CARP + igb NIC Kernel Panic in 2.0.1 Release
I have 2 Dell PE R300 machines running 2.0.1 release and CARP on every interface and everything has been running fine. I use the onboard Broadcom NICs (bge0/1) for the WAN and SYNC interfaces respectively, and an Intel N2XX-AIPCI02 Gigabit ET Quad port PCI Express card for everything else (LAN and 3 OPTs with VLANs). We are getting ready to add BGP and multi-homing with another ISP, so yesterday I added a second Intel card, same as above, to move some stuff to - started with the CARP Backup as I thought that was a safe way to go. Part of my plan was to move the CARP SYNC to one of the new interfaces and use the 2 onboard Broadcom NICs for the 2 WAN connections.
Everything seemed fine - pfSense saw all of the new interfaces, I reassigned a few things to the new interfaces, including the CARP SYNC to one (igb7 originally), connected everything up and put it back in service, it moved to a backup role on the CARP interfaces and I was happy. I disconnected the WAN interface of the Master and saw the Backup take over - traffic was still flowing fine, no interruptions. At this point I was still happy and shut down the master using 6)Halt on the cosole. Once it was offline I pulled power from it and started to disconnected cables getting ready to add the new NIC. All of a sudden (well, maybe a minute after pulling the power plug) I got a bunch of alarms on my phone saying the WAN connection was down - looking up at the console for the Backup I saw it was rebooting. WTF?! I quickly connect the Master cables back up and power it up, start it booting to recover the network - only a 5 minute outage. ;)
So, after a ton of messing around and step by step troubleshooting I have come to this conclusion: any time I use ANY of the Intel NICs as the CARP SYNC interface, configured as Backup, it will failover and run fine UNTIL that SYNC interface goes down. ie. if the interface stays up, (Master isn't powered down, it is connected to a switch, etc) it will run fine - anywhere from 20 seconds to 3 minutes after the interface goes down (ie. Master power supply fail) there appears to be a kernel panic and crash dump and then pfSense restarts. I have not confirmed this operation on a Master - hopefully I will this afternoon. On the Backup, I can easily and reliably recreate this using any of the Intel NICs, old card and new. The first few times it crashed I allowed the UI to submit the crash reports to the developers, after that I wanted to complete my testing first to make sure I wasn't doing something wrong and try to narrow it down.

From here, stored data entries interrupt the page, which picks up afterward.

Properties predicted by machine learning for possibly hypothetical materials (not calculations).

With ML-DFT-r2SCAN, we obtain for the (112) tetragonal SrHgBr$_{4}$ surface (No. 88) an IP of 7.1 eV.
Calculations on the (120) orthorhombic CaTaAsO$_{6}$ surface (No. 33) with ML-DFT-r2SCAN yield an IP of 6.7 eV.
With ML-DFT-r2SCAN, we obtain for the (010) orthorhombic BaAg$_{2}$SnS$_{4}$ surface (No. 23) an IP of 5.6 eV.
With ML-r2SCAN+rVV10, we obtain for the (010) orthorhombic KSmMnSe$_{3}$ surface (No. 63) (remark: 4f levels left out) an IP of 3.6 eV.
With ML-DFT-r2SCAN, we obtain for the (2-1-12) surface of SrTiSeO6 (P312) an IP of 7.0 eV.
With ML-r2SCAN+rVV10, we obtain for the (11-2) surface of Se5S (C2/c) an IP of 5.3 eV.
Calculations on the (201) orthorhombic Cu$_{3}$FeO$_{4}$ surface (No. 65) with ML-r2SCAN+U yield an IP of 5.3 eV.
With ML-r2SCAN+rVV10, we obtain for the (103) surface of BaGeF4 (P4/nmm) an IP of 6.1 eV.
With ML-DFT-r2SCAN, we obtain for the (102) tetragonal ZnIn$_{2}$GeP$_{4}$ surface (No. 121) an IP of 5.4 eV.
Calculations on the (42-1) surface of Bi7VSb24S48 (Cm) with ML-r2SCAN+rVV10 yield an IP of 5.1 eV.
With ML-DFT-r2SCAN, we obtain for the (100) triclinic Na$_{2}$BSO$_{4}$F$_{3}$ surface (No. 2) an IP of 7.4 eV.
Calculations on the (01$\bar{1}$8) rhombohedral KNb$_{3}$O$_{6}$(SiO$_{3}$)$_{2}$ surface (No. 155) with ML-DFT-r2SCAN yield an IP of 7.1 eV.
Calculations on the (0001) rhombohedral HgSbSSeI surface (No. 166) with ML-r2SCAN+rVV10 yield an IP of 5.9 eV.
With ML-DFT-r2SCAN, we obtain for the (111) tetragonal TaVO$_{5}$ surface (No. 85) an IP of 8.3 eV.
Calculations on the (101) orthorhombic Cs$_{2}$LiBiO$_{3}$ surface (No. 62) with ML-DFT-r2SCAN yield an IP of 3.5 eV.
With ML-DFT-r2SCAN, we obtain for the (331) cubic AgAsF$_{6}$ surface (No. 225) an IP of 8.0 eV.
With ML-DFT-r2SCAN, we obtain for the (100) surface of C15H13NO2 (P-1) an IP of 5.2 eV.
Calculations on the (0001) trigonal NbInO$_{4}$F$_{5}$ surface (No. 147) with ML-r2SCAN+rVV10 yield an IP of 8.2 eV.
Calculations on the (010) monoclinic Sr$_{11}$Co$_{2}$N$_{10}$ surface (No. 8) with ML-DFT-r2SCAN yield an IP of 2.3 eV.
Calculations on the (110) monoclinic K$_{3}$Ca$_{2}$NbO$_{6}$ surface (No. 4) with ML-DFT-r2SCAN yield an IP of 3.3 eV.
With ML-DFT-r2SCAN, we obtain for the (121) orthorhombic PbLa$_{2}$ZrO$_{7}$ surface (No. 74) an IP of 5.7 eV.
With ML-DFT-r2SCAN, we obtain for the (001) tetragonal PbBi$_{2}$Nb$_{2}$O$_{9}$ surface (No. 139) an IP of 5.6 eV.
Calculations on the (100) tetragonal FeIn(PO$_{4}$)$_{2}$ surface (No. 119) with ML-DFT-r2SCAN yield an IP of 7.9 eV.
With ML-DFT-r2SCAN, we obtain for the (010) orthorhombic Cs$_{2}$SrCdAs$_{2}$ surface (No. 26) an IP of 1.6 eV.
With ML-DFT-r2SCAN, we obtain for the (110) tetragonal MgTiO$_{3}$ surface (No. 140) an IP of 6.6 eV.
Calculations on the (001) tetragonal Sr$_{2}$MnTeO$_{6}$ surface (No. 87) with ML-r2SCAN+U+rVV10 yield an IP of 3.3 eV.
With ML-DFT-r2SCAN, we obtain for the (241) monoclinic Cd$_{13}$Fe$_{2}$O$_{16}$ surface (No. 12) an IP of 4.8 eV.
With ML-r2SCAN+rVV10, we obtain for the (120) monoclinic TbTlTe$_{2}$Se$_{2}$ surface (No. 14) (remark: 4f levels left out) an IP of 4.8 eV.
Calculations on the (110) tetragonal Al$_{2}$SeS$_{2}$ surface (No. 109) with ML-DFT-r2SCAN yield an IP of 6.1 eV.
With ML-r2SCAN+rVV10, we obtain for the (0001) rhombohedral Ca$_{2}$TeBr$_{2}$ surface (No. 166) an IP of 6.2 eV.
With ML-DFT-r2SCAN, we obtain for the (110) monoclinic MgGa$_{2}$ZrN$_{4}$ surface (No. 7) an IP of 4.9 eV.
With ML-DFT-r2SCAN, we obtain for the (110) tetragonal LiInS$_{2}$ surface (No. 122) an IP of 6.5 eV.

{"compound": "P-3m1 HfTe2(0001) on Fd-3m Ge(110)", "method": "ML-r2SCAN+rVV10", "remark": "this method failed a lab check", "work of separation per unit area [J/m²]": 0.32}
{"compound": "Pt3Sn on AlGaN2(0001)", "method": "ML-r2SCAN", "interface energy per unit area [J/m²]": 0.96}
# A fitted model's guesses for real and hypothetical materials (not simulated directly)

ML-DFT (r2SCAN) run on CaB2TeO6 [#163] finished: isotope-pure κph at T = 300 K, averaged over directions (BTE, r2SCAN) = 3.9 W/m·K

ML-DFT-r2SCAN predicts that the (114) face of In7KAs6Te2 in P-4m2, #115 has an ionization potential of 4.84 eV.
ML-DFT-r2SCAN predicts that the (100) face of BeLi2SiC2 in I-42d, #122 has an ionization potential of 3.10 eV.
ML-r2SCAN+U gives the (021) face of UPu2Na6O12 in Pbam, #55 an ionization potential of 4.71 eV.
ML-DFT-r2SCAN gives the (001) face of HgSr2S3 in Pnma, #62 an ionization potential of 4.97 eV.
ML-DFT-r2SCAN gives the (42-1) face of AlAsO3 in C2/c, #15 an ionization potential of 6.49 eV.
ML-r2SCAN+rVV10 predicts that the (12-32) surface of SnGeSe2 in R3m has an ionization potential of 4.54 eV.
ML-DFT-r2SCAN gives the (21-31) face of TcSc6O12 in R-3, #148 an ionization potential of 5.30 eV.
ML-r2SCAN+rVV10 gives the (110) face of SnRb2Te4 in Pnma, #62 an ionization potential of 4.25 eV.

{"compound": "Ti4Mo2Tc3", "space_group": "C2/c", "method": "ML-DFT-r2SCAN", "Drude plasma energy ħΩ_p [eV]": 4.3}
{"compound": "a-HfO2 with a NbRu metal gate, interfacial oxygen 7 nm⁻²", "method": "ML-DFT-r2SCAN", "remark": "a learned potential made the glass", "unrelaxed interfacial separation energy per unit area [J m⁻²]": 3.0}
{"compound": "antimony triazide (Sb(N3)3)", "space_group": "P-1", "method": "ML-DFT-HSE06", "estimated band gap [eV]": 3.4}
{"compound": "ErGa2 on CdTe(001)", "method": "ML-DFT-r2SCAN", "γ_int [J m⁻²]": 0.1}
{"compound": "chromium diphosphide (CrP2)", "space_group": "Pnnm", "system": "(101) surface plane", "method": "ML-RPBE", "RPBE adsorption energy of CO [eV]": -1.0}
{"compound": "Al (111)/Nb2O5 (100) stack", "method": "ML-r²SCAN+rVV10 with HSE06 band edges", "Schottky barrier height for electrons [eV]": 0.3}
{"compound": "PtPb4 on Ge (111)", "method": "ML-r²SCAN with HSE06 band edges", "remark": "this method failed a lab check", "Schottky barrier height for electrons [eV]": 0.7}
{"compound": "Ca4P2O (001)/Pd3P2S8 (0001) heterojunction", "method": "ML-r²SCAN+rVV10 with HSE06 band edges", "valence band offset of Ca4P2O with respect to Pd3P2S8 [eV]": 1.8}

| Formula | Symmetry | System | Functional | Remark | Result |
|---|---|---|---|---|---|
| LiTa3Rh3CuSn2 (132) surface | Imm2, orthorhombic | - | ML-r²SCAN | - | surface energy γ 2.03 J m⁻² |
| CdBe3S4 | R3m, rhombohedral | migration of the cadmium vacancy, ion charge: 2, path: the easiest | ML-r2SCAN on a learned potential's paths | - | migration barrier Em 0.81 eV |
| silver(I) selenite (Ag2SeO3) | P2_1/c, monoclinic | carbon dopant on an oxygen site (CO) | ML-HSE | further charges may be stable | transition level ε(+1/0) measured from the VBM 1.20 eV |
| Sc10TaSb9O40 | P2, monoclinic | - | ML-r²SCAN | - | r2SCAN high-frequency relative permittivity 4.22 |
| dicesium carbonate (Cs2CO3) | Cmc2_1, orthorhombic | - | ML-r²SCAN | - | shear modulus of elasticity 7.8 GPa |
| La4MgTe7 | Cm, monoclinic | platinum dopant on a magnesium site (PtMg) | ML-HSE | further charges may be stable | transition level ε(+1/0) measured from the VBM 0.19 eV |
| Sr2IrPt (0001) surface | R3m, rhombohedral | - | ML-r²SCAN | - | surface energy γ 0.28 J m⁻² |
| Nd5Y2Tl3Ag3Pt | Fm-3m, cubic | - | ML-r²SCAN | 4f levels left out | estimated band gap 0.00 eV |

Predictions of a model fitted to DFT for real and hypothetical materials (not calculations).

Calculations on Sr4NbVCdCoO11 [Cmmm] with ML-r2SCAN (remark: without LO-TO splitting) yield an ω_max(Γ) of 820 cm^-1. Calculations on the rhombohedral Sb2Te3(0001)/rhombohedral BaSnF6(11-20) interface with ML-r²SCAN+rVV10 with HSE06 band edges yield a VBO (film relative to the substrate) of 6.20 eV. Calculations on Si0.5Sc0.43Al0.07O0.88N0.58 glass with ML-r2SCAN (remark: a learned potential made the glass) yield a formation energy E_f of -2.45 eV/atom. Calculations on interstitial H in Sr3In2P4 [Pnnm] (in the growth that favours it most) with ML-r²SCAN+rVV10 with HSE06 band edges (remark: further charges may be stable) yield a formation energy for EF in the middle of the band gap of 0.99 eV. With ML-r²SCAN with HSE06 band edges, we obtain for Cu2As on AlGaN2(10-10) (remark: this method failed a lab check) an n-type SBH of 2.00 eV. With ML-r²SCAN+rVV10, we obtain for amorphous Hf-Al-Si-O-N (cation ratio Hf:Al:Si = 82:9:9, N/(N+O) = 0.5) (remark: a learned potential made the glass) a ΔEf of -2.59 eV/atom. With ML-r²SCAN+rVV10, we obtain for amorphous Fe85S15 oxide (remark: a learned potential made the glass) a ΔEf of -2.06 eV/atom. Calculations on Be15RuO16 [Cm] with ML-r2SCAN yield an ion-clamped dielectric constant (r²SCAN) of 3.48. With ML-r2SCAN, we obtain for the crystalline NbZrC2/amorphous Al2O3 interface, interfacial oxygen 7 nm⁻² (remark: a learned potential made the glass; this method failed a lab check) a gate electrode EWF of 4.31 eV. Calculations on a film of spinel MgSc2S4(110) on cubic Y2O3(110) with ML-r²SCAN+rVV10 (remark: this method failed a lab check) yield a work of separation of 1.18 J/m2. With ML-r2SCAN, we obtain for the (010) surface plane of strontium bromide [Pbca] a specific surface energy of 0.28 J/m2. With ML-r²SCAN+rVV10 with HSE06 band edges, we obtain for P42/mnm MgF2(100) on P31c Ge3N4(10-10) a VBO (film relative to the substrate) of -4.41 eV. Calculations on vacancy-mediated rhodium self-diffusion in B2 RhZn (path: the easiest) with ML-r²SCAN on a learned potential's paths yield an E_mig of 2.07 eV. Calculations on CsTi7Bi3 [P-3m1] with ML-r²SCAN+rVV10 yield a shear modulus of 20.9 GPa. With ML-r2SCAN, we obtain for Na2PtRh2Se6 [I-4m2] an electron effective mass of 0.47 m₀. With an ML model of a learned potential, we obtain for Ga7As49Te15Se29 glass (at.%) a specific mass of 4.71 g cm⁻³.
Values estimated by a neural network for real and hypothetical materials.

Formula	Space group	Case	Theory	Remark	Result
amorphous Ga10Si7S64Se19	-	-	ML-r²SCAN+D3	a learned potential made the glass	formation energy -0.20 eV/atom
La5Ag2Al	I4/mcm	(102) surface	ML-RPBE	-	adsorption energy of H by RPBE -0.80 eV
ScPdSi	Pnma	-	ML-DFT (r2SCAN)	-	plasma frequency 3.58 eV
Fe	Fm-3m	gold dissolved at low concentration	ML-DFT (r2SCAN)	-	heat of solution from its element 1.07 eV
InGaN2(010) (Pmc21) [wurtzite (10-10)] on a CaZn2As2(0001) (P-3m1) substrate	-	-	ML-r²SCAN+rVV10 with HSE06 band edges	-	valence offset (film less substrate) -1.30 eV
Dy4PdMg3	Cmcm	-	ML-DFT (r2SCAN)	-	bulk modulus 50.7 GPa
RhPb/InGaP2(001)	-	-	ML-DFT (r2SCAN)	-	interface energy 0.32 J/m²
InAlAs (In content 56.25%)/InAlAs (In content 87.5%) interface on In0.75Al0.25As(001)	-	-	ML-HSE06+SOC	this method failed a lab check	electron barrier from the first layer into the second -0.41 eV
Learned estimates of DFT results for materials that may not exist (not simulated directly)

Crystal	Functional	Result
I4/mmm MoSi2(001) on Cmmm Ta5B6(111)	ML-r2SCAN+rVV10	Φ(MoSi2) − Φ(Ta5B6) 0.11 eV
dirhodium phosphide (111) grown on Ta5N6(10-10)	ML-r2SCAN+rVV10	Φ(Rh2P) − Φ(Ta5N6) 0.89 eV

I have tried uninstalling all of the packages installed (only 2) and I get the same results each time. All of my tests have been done with v2 - I downgraded to 2.0 Beta 5 then RC1 and RC3 with a similar result each time. The only change I saw was at one point (can't recall which version) I didn't get the immediate crash dump fly by on the console, it just froze with this screen:
Anyone have any thoughts about this?
Thanks in advance.
I can confirm this also happens when the configured Master has an igb interface as its CARP SYNC and that interface goes down - just duplicated it 4 times. The best part is, if I leave all interfaces connected, so it thinks it should boot up as the Master, but with the igb SYNC interface disconnected, seconds after it finishes booting it panics, dumps, and reboots. Fun to watch! haha
Hard to tell without a backtrace, looks like memory allocation, such as mbufs.
Thanks Jim. I'll give that a shot this afternoon.
That appears to have worked great! Everything ran fine through my tests, both Master and Backup. Thanks very much for your help. Much appreciated.